Russian citizens can now claim one free hectare of land in its Arctic zone as the government seeks to expand its development of the fast-warming region, the Rossiyskaya Gazeta newspaper reported Tuesday.
The Arctic Hectare program will extend to Russians nationwide from Tuesday after a six-month period in which only residents of the Arctic were eligible.
Citizens can apply through an official portal for a plot of land in the Murmansk region, the Nenets autonomous district, the Yamal-Nenets autonomous district, the republic of Karelia, the republic of Komi or the Arkhangelsk region.
The largest number of available plots can be found in the Murmansk region (more than 700,000 hectares) and the republic of Karelia (337,000 hectares).

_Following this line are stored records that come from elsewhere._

At the PBE+U level, NaScMnO4 (space group Imma) shows a largest atomic spin magnetic moment of 3.180 μB.
At the PBE+U level, MgCoO2 (space group P21/m) shows a largest atomic spin magnetic moment of 2.730 μB.
At the WC level, ordered Mg0.5Zn0.5CoF5 (space group C2) shows a largest atomic spin magnetic moment of 2.953 μB.
According to DFT (PBE), Cr4OS3Cl4 (space group Pmm2) has a largest atomic spin magnetic moment of 3.320 μB.
According to r2SCAN meta-GGA, gaspéite (nickel carbonate) (+1% biaxial strain in the (0001) plane) has a largest atomic spin magnetic moment of 1.686 μB, a strain energy of 1.665 meV atom⁻¹ and a mean in-plane normal stress in the tension-positive convention of 3.274 GPa. As measured, NiCO3 (R-3c) has an ordered moment of 1.9 μB (for Ni, at 4.5 K, by neutron diffraction, on a powder).
According to DFT (PBEsol), KMnH3 (space group Pm-3m) (spins alternating (110) planes) has a largest atomic spin magnetic moment of 3.482 μB and an energy referenced to the solution from a ferromagnetic initial guess of 50.01 meV per Mn atom.
At the HSE06 hybrid DFT level, BiMn2ScO6 (space group R3) (-2.4% biaxial strain in the (0001) plane) shows a largest atomic spin magnetic moment of 4.354 μB.
According to DFT (PBE), Y4Fe13B4 (space group Cmmm) has a largest atomic spin magnetic moment of 2.430 μB.
At the PBE+U level, Ca2YFe3O8 (space group P4/mmm) shows a largest atomic spin magnetic moment of 4.170 μB.
According to LDA+U, NaKNiF4 (space group I4mm) (-2.4% biaxial strain in the (001) plane) has a largest atomic spin magnetic moment of 1.746 μB.
At the PBE+U level, RbBe3NiF9 (space group P-6c2) shows a largest atomic spin magnetic moment of 1.860 μB.
At the DFT (PBE) level, NbZrCrN3 (space group I4mm) (-1% biaxial strain in the (001) plane) (remark: doubtful: differences from other cells or methods may come from unequal k-meshes, smearings or other settings) shows a largest atomic spin magnetic moment of 2.127 μB.
According to DFT (PBEsol), LiFePO4 (lithium iron phosphate) (space group Pnma) (+1% uniaxial strain along [100]) (remark: not the ground state) has a largest atomic spin magnetic moment of 3.584 μB, a strain energy of 0.234 meV atom⁻¹ and a uniaxial normal stress (compression negative) of 1.068 GPa. Experimentally, unstrained LiFePO4 (olivine, orthorhombic, Pnma) has an ordered moment of 4.09 μB (for Fe, quoted from earlier work).
According to PBE+U, Rb2NiSn2O6 (space group C222_1) has a largest atomic spin magnetic moment of 1.780 μB.
At the r2SCAN meta-GGA level, Na3Co3MnO8 (space group R-3m) shows a largest atomic spin magnetic moment of 2.920 μB.
According to DFT (PBE), Co9Zn2In (space group I4mm) has a largest atomic spin magnetic moment of 1.690 μB.
According to rev-vdW-DF2, Mn2P2S3Se3 (space group R3) (+1% biaxial strain in the (0001) plane, other dimensions held) has a largest atomic spin magnetic moment of 4.161 μB, a strain energy of 1.531 meV atom⁻¹ and a mean in-plane normal stress in the tension-positive convention of 1.232 GPa. Measurements on unstrained MnPS1.5Se1.5 (alloy, layered rhombohedral, MnPSe3 type, R-3) find an ordered moment of 4.37 μB (for Mn, 15 K, neutron magnetic PDF).
According to DFT (PBE), AlBiFe2O6 (space group R3) (+1.5% uniaxial strain along [0001]) has a largest atomic spin magnetic moment of 3.662 μB and a hole effective mass (harmonic mean over directions) of 1.718 m₀.
According to PBEsol+U, spinel cadmium chromium sulfide (spins alternating (001) planes) has a largest atomic spin magnetic moment of 3.131 μB. Measurements on CdCr2S4 (normal cubic spinel, Fd-3m) find an ordered moment of 3 μB (single crystal, for Cr, 2 K, SQUID magnetometry).
According to DFT (PBE), perovskite SrVO3 (remark: doubtful) has a largest atomic spin magnetic moment of 0.346 μB.
At the PBE+U level, RbTlV2O6 (space group Pm) shows a largest atomic spin magnetic moment of 0.000 μB.
According to PBE+U, Na3BiCr2O6 (space group C2/m) has a largest atomic spin magnetic moment of 2.970 μB.
According to DFT (PBE), Ca2TiMoO6 (space group I4/m) (on the lattice of Sr2TiMoO6) (remark: doubtful) has a largest atomic spin magnetic moment of 0.463 μB.
According to r2SCAN meta-GGA, Rb6FeO4 (space group P63mc) has a largest atomic spin magnetic moment of 3.910 μB.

Simulation summary

one Ir atom on free-standing monolayer 1H-MoSe2 with O in place of one Se of the upper face was studied in rev-vdW-DF2 on r²SCAN+rVV10 geometries (remark: the same calculation in r2SCAN+rVV10 missed its lab check), where its binding energy (at its deepest site, against the free atom, positive if bound) equals 3.69 eV, its energy relative to the free atom (at the transition state for passing through) equals -2.11 eV, its energy relative to an adatom on the pristine sheet (at its deepest site) equals -0.53 eV and its energy relative to an adatom on the pristine sheet (at the transition state for passing through) equals 1.05 eV.
the reaction Ru(cyclo[C(CHCH3)CHCHCHCH])* → Ru* + cyclo[C(CHCH3)CHCHCHCH]* on Ru(10-11) was studied in harmonic transition-state theory on optB88-vdW//rev-vdW-DF2 (remark: the same calculation in rev-vdW-DF2 missed its lab check on barriers), where its log10 of the forward rate constant in s⁻¹ (200 °C) equals 9.4, its log10 of the forward rate constant in s⁻¹ (300 °C) equals 10.0, its log10 of the forward rate constant in s⁻¹ (400 °C) equals 10.4 and its log10 of the backward rate constant in s⁻¹ (300 °C, per site at unit coverages) equals 8.1.
Within DD-r²SCAN, an Ir(i) center in monoclinic HfO2 (P2_1/c) (net spin moment: 0 μB for charge +3, 1 μB for charge +2) (remark: a lower electronic state was found; such values missed their lab check) is found to have a vertical emission energy if radiative (electron capture at charge +3) of 1.69 eV and a vertical photoionization energy (electron release from charge +2) of 6.33 eV.
Within r²SCAN+rVV10, AlMe2Cl adsorbed on Ge(111), with one Cl on each top Ge atom (coverage 0.80 per nm², intact) is found to have a shortest nonbonded distance from adsorbate Al to surface Cl of 3.40 Å.
Within RPBE//PBE0-D3(BJ), the gas-phase reaction AlH2(CH3O) → AlH3 + HCHO (remark: the same calculation in ωB97M-V missed its lab check) is found to have a reaction enthalpy at 298 K of 192.2 kJ/mol.
Within scalar-relativistic r²SCAN, an isolated pair of neutral Pd and Xe atoms (lowest electronic state found) is found to have a highest occupied orbital energy (1.4 Å apart) of -6.36 eV, a highest occupied orbital energy (1.5 Å apart) of -6.18 eV, a highest occupied orbital energy (1.6 Å apart) of -6.05 eV, a highest occupied orbital energy (1.8 Å apart) of -5.86 eV, a highest occupied orbital energy (2 Å apart) of -5.52 eV and a highest occupied orbital energy (2.2 Å apart) of -5.00 eV.
Within transition-state theory on HSE06-D3(BJ)//r²SCAN+rVV10, the reaction Ru(C5H5)* + H2 → RuH* + CpH on amorphous SiO2 with 4.1 OH per nm², carrying the product of O-H* + RuCp2 → O-Ru(C5H5)* + CpH (1.45 nm² cell, gas at 10 Pa) (remark: not checked against measurements; a lower path may exist; a structure isn't fully relaxed; one patch of a glass that a learned potential made; the precursor's own reaction is doubtful; the product can fall back, so it assumes a further step that takes 1 s; the slab has a lower form) is found to have a log10 of the net rate per site in s⁻¹, ignoring competing reactions (150 °C) of -14.6, a log10 of the net rate per site in s⁻¹, ignoring competing reactions (250 °C) of -13.9, a log10 of the net rate per site in s⁻¹, ignoring competing reactions (350 °C) of -13.5 and a log10 of the net rate per site in s⁻¹, ignoring competing reactions (450 °C) of -13.2.
Within LAK on r²SCAN geometries, an O atom (bonded to 2 In and 1 Ga at 1.92 to 2.14 Å) in amorphous 4:2:3 indium-gallium-zinc oxide (pristine structure from quench run 2) (remark: such values missed their lab check; a learned potential made the glass) is found to have a quadrupole coupling C_Q of ¹⁷O of 6.00 MHz.
Within r²SCAN-D4//PBE0-D3(BJ), the gas-phase reaction SiH3I → SiHI + H2 (remark: not checked against measurements) is found to have a reaction enthalpy at 298 K of 198.1 kJ/mol.
a pair of neutral Xe and Pt atoms in vacuum (head-on impact, CM-frame energies, lowest electronic state obtained) was studied in scalar-relativistic PBE0 (remark: not checked against measurements; lacks spin-orbit coupling, which matters here), where its distance of closest approach (at 1 eV) equals 2.084 Å, its distance of closest approach (at 3 eV) equals 1.961 Å, its distance of closest approach (at 10 eV) equals 1.764 Å, its distance of closest approach (at 30 eV) equals 1.541 Å and its distance of closest approach (at 100 eV) equals 1.274 Å.
splitting of CCCCC* into CCC* + C2* on the mixed aluminum/scandium-terminated Al3Sc(111) surface was studied in harmonic transition-state theory on RPBE//rev-vdW-DF2 (remark: the surface itself rearranges), where its log10 of the forward rate constant in s⁻¹ (200 °C) equals -2.5, its log10 of the forward rate constant in s⁻¹ (300 °C) equals 0.2, its log10 of the forward rate constant in s⁻¹ (400 °C) equals 2.1 and its log10 of the backward rate constant in s⁻¹ (300 °C, per site at unit coverages) equals 0.7.
the gas-phase reaction Zr(OMe)4(OMe2) → Zr(OMe)4 + Me2O was studied in a collision-limit estimate on CCSD(T)//PBE0-D3(BJ) (remark: not checked against measurements), where its log10 of an upper bound on the high-pressure rate constant in s⁻¹ (200 °C) equals 11.9 and its log10 of an upper bound on the high-pressure rate constant in s⁻¹ (300 °C) equals 12.8.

Initially, land plots are issued for a five-year period. Afterwards, citizens can choose to rent, sell or give away the land if they no longer wish to own it.
Land plots are also available to participants in the state program for repatriating ethnic Russians living abroad.
Russia has offered citizens a free hectare of land in its sparsely populated Far East regions since 2017.
The Far East and Arctic Hectare programs' online portal boasts of success stories including an eco-glamping resort in Chukotka, a strawberry plantation in the Khabarovsk region and an Arctic poultry farm.
The Arctic Hectare program comes as Russia races to take advantage of the region’s economic and strategic potential as it warms at a record pace.
Moscow has been heavily investing in the development of the Northern Sea Route, which it touts as a cheaper, faster alternative to the Suez Canal for shipping between Europe and Asia.
But scientists say that Russia is losing growing amounts of Arctic coast due to climate change, and the region is heating more than twice as fast as the planet as a whole — risking a feedback loop of accelerated warming.